While BTS’ AMAs appearance may come as a surprise introduction for some viewers, the group has been gradually approaching the American market for several years now. Whether it’s through intimate concerts, their socially aware hip-pop musical style, or their social media content, the seven members of BTS–RM, Suga, Jungkook, Jin, Jimin, V and J-Hope– have endeared themselves to millions of fans around the country over several years. They broke through to the mainstream music world’s conscious last May after taking home the Top Social Artist award at the Billboard Music Awards, going from an under-the-radar international act with a strong following locally to one that is all but impossible to ignore in the current state of the American pop industry.
It’s been a long run for the boy band as they have pushed into the U.S. scene at a time when Korean music in general has seen major growing interest in the States: there have been well over a dozen K-pop and K-hip-hop concerts in the country this year, reports CNN. The leaders of this push are BTS, who held a sold out a multi-city arena tour earlier this year as part of their 40-show global 2017 BTS Live Trilogy Episode III: The Wings Tour.

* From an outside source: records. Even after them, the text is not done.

DFT results

electron-impact cracking of InH(OH)2 gas to In(OH)2⁺ + H + 2e⁻ was studied in CCSD(T)//ωB97X-D3(BJ) (remark: not checked against measurements), where its 0 K thermochemical threshold energy equals 10.64 eV.
dissociative electron attachment to gas-phase Bi(SiH3)3 forming SiH3⁻ and Bi(SiH3)2 was studied in B2GP-PLYP-D3(BJ)//ωB97X-D3(BJ) (remark: not checked against measurements), where its 0 K thermochemical threshold energy equals 1.07 eV.
Within ωB97M-V//ωB97X-D3(BJ), dissociative electron attachment to gas-phase CF2ICF2I yielding I⁻ and CF2ICF2 (parent molecule: tetrafluoro-1,2-diiodoethane) (remark: not checked against measurements) is found to have a 0 K thermochemical threshold energy of -0.80 eV.
the gas-phase dissociative electron attachment e⁻ + PCl2(OEt) → PCl(OEt)⁻ + Cl was studied in B2GP-PLYP-D3(BJ)//ωB97X-D3(BJ) (remark: not checked against measurements), where its 0 K thermochemical threshold energy equals 2.49 eV.
Within B2GP-PLYP-D3(BJ)//ωB97X-D3(BJ), the gas-phase dissociative ionization e⁻ + SnH3(tBu) → SnH3 + tBu⁺ + 2 e⁻ (remark: not checked against measurements) is found to have a 0 K thermochemical threshold energy of 9.25 eV.
dissociative electron attachment to gas-phase GeH(OH) forming OH⁻ and GeH was studied in B2GP-PLYP-D3(BJ)//ωB97X-D3(BJ) (remark: not checked against measurements), where its 0 K thermochemical threshold energy equals 2.54 eV.
Within CCSD(T)//ωB97X-D3(BJ), the AlH⁺ + SiH3⁻ channel in the electron-impact ion-pair dissociation of gas-phase AlH(SiH3) (remark: not checked against measurements) is found to have a 0 K thermochemical threshold energy of 8.41 eV.
dissociative ionization of gaseous TiF2Cl2 into TiF2Cl + Cl⁺ + 2 e⁻ by electron impact was studied in B2GP-PLYP-D3(BJ)//ωB97X-D3(BJ) (remark: not checked against measurements), where its 0 K thermochemical threshold energy equals 16.88 eV.
the gas-phase dissociative electron attachment e⁻ + ZrOCl → ZrO + Cl⁻ was studied in ωB97M-V//ωB97X-D3(BJ) (remark: not checked against measurements; a ground state's spin is unsure; spin-contaminated), where its 0 K thermochemical threshold energy equals 1.23 eV.
the gas-phase dissociative ionization e⁻ + IrMeCl2 → IrMeCl⁺ + Cl + 2 e⁻ was studied in B2GP-PLYP-D3(BJ)//ωB97X-D3(BJ) (remark: not checked against measurements), where its 0 K thermochemical threshold energy equals 12.23 eV.
Within B2GP-PLYP-D3(BJ)//ωB97X-D3(BJ), the gas-phase dissociative electron attachment e⁻ + SiCl(NHMe) → SiCl + NHMe⁻ (remark: not checked against measurements) is found to have a 0 K thermochemical threshold energy of 3.91 eV.
the Br-loss channel forming VO2⁻ in DEA to gaseous VO2Br was studied in B2GP-PLYP-D3(BJ)//ωB97X-D3(BJ) (remark: not checked against measurements; the double hybrid and the other functionals disagree), where its 0 K thermochemical threshold energy equals 2.48 eV.
Within CCSD(T)//ωB97X-D3(BJ), dissociative ionization of gaseous AlCl2(NC4H8) into AlCl(NC4H8) + Cl⁺ + 2 e⁻ by electron impact (ligand: pyrrolidino) (remark: not checked against measurements) is found to have a 0 K thermochemical threshold energy of 18.01 eV.
dissociative ionization of gaseous RuOBr3 into RuOBr2 + Br⁺ + 2 e⁻ by electron impact was studied in ωB97M-V//ωB97X-D3(BJ) (remark: not checked against measurements; a ground state's spin is unsure), where its 0 K thermochemical threshold energy equals 13.37 eV.
the gas-phase dissociative ionization e⁻ + cyclohexanone → C6H9O (SMILES O=C1[CH]CCCC1) + H⁺ + 2 e⁻ was studied in B2GP-PLYP-D3(BJ)//ωB97X-D3(BJ) (remark: this method's mean absolute error is over its lab check's limit), where its 0 K thermochemical threshold energy equals 17.39 eV.
the gas-phase dissociative ionization e⁻ + IrCp(C2Me2)(CO) → IrCp(C2Me2)⁺ + CO + 2 e⁻ (C2Me2: 2-butyne) was studied in PBE0-D3(BJ)//ωB97X-D3(BJ) (remark: not checked against measurements), where its 0 K thermochemical threshold energy equals 8.37 eV.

With spots on major network shows like "Jimmy Kimmel Live!," "The Ellen Degeneres Show" and "The Late Late Show with James Corden," November has proven to be a busy month for BTS stateside, but it’s hardly the first time the group has turned its attention to American audiences.
Exploring American Music Early On
Coming out of the gate in 2013, BTS– an acronym for their Korean name Bangtan Seonyeondan that in turn translates into Bulletproof Boyscouts– presented themselves with a rebellious, hip-hop-tinged style of pop music. By the following year, they had begun to develop their identity further by investigating the American roots of hip-hop first hand through a reality show. “American Hustle Life” brought the septet to Los Angeles to learn from the likes of Coolio and Warren G.
The aimed intent to understand the roots of the genre they were drawing from, plus the bandmembers’ input into their music, appealed to early fans of BTS, creating a rapidly growing fanbase known collectively as ARMY. “What made BTS appeal to foreign fans is that there is a kind of authenticity in their performance,” Professor Suk-Young Kim, a K-pop expert and professor at the University of California, Los Angeles, said. “Their lyrics are so close to reality, [for people] who are suffering from pressures coming from all directions, uncertainty about the future, [and] low paying jobs. BTS really has the dark side of revealing it, a very honest way, rather than trying to gloss over and talk about love and relationships. Given the limitations of the K-pop industry, BTS comes across as a fairly authentic group.”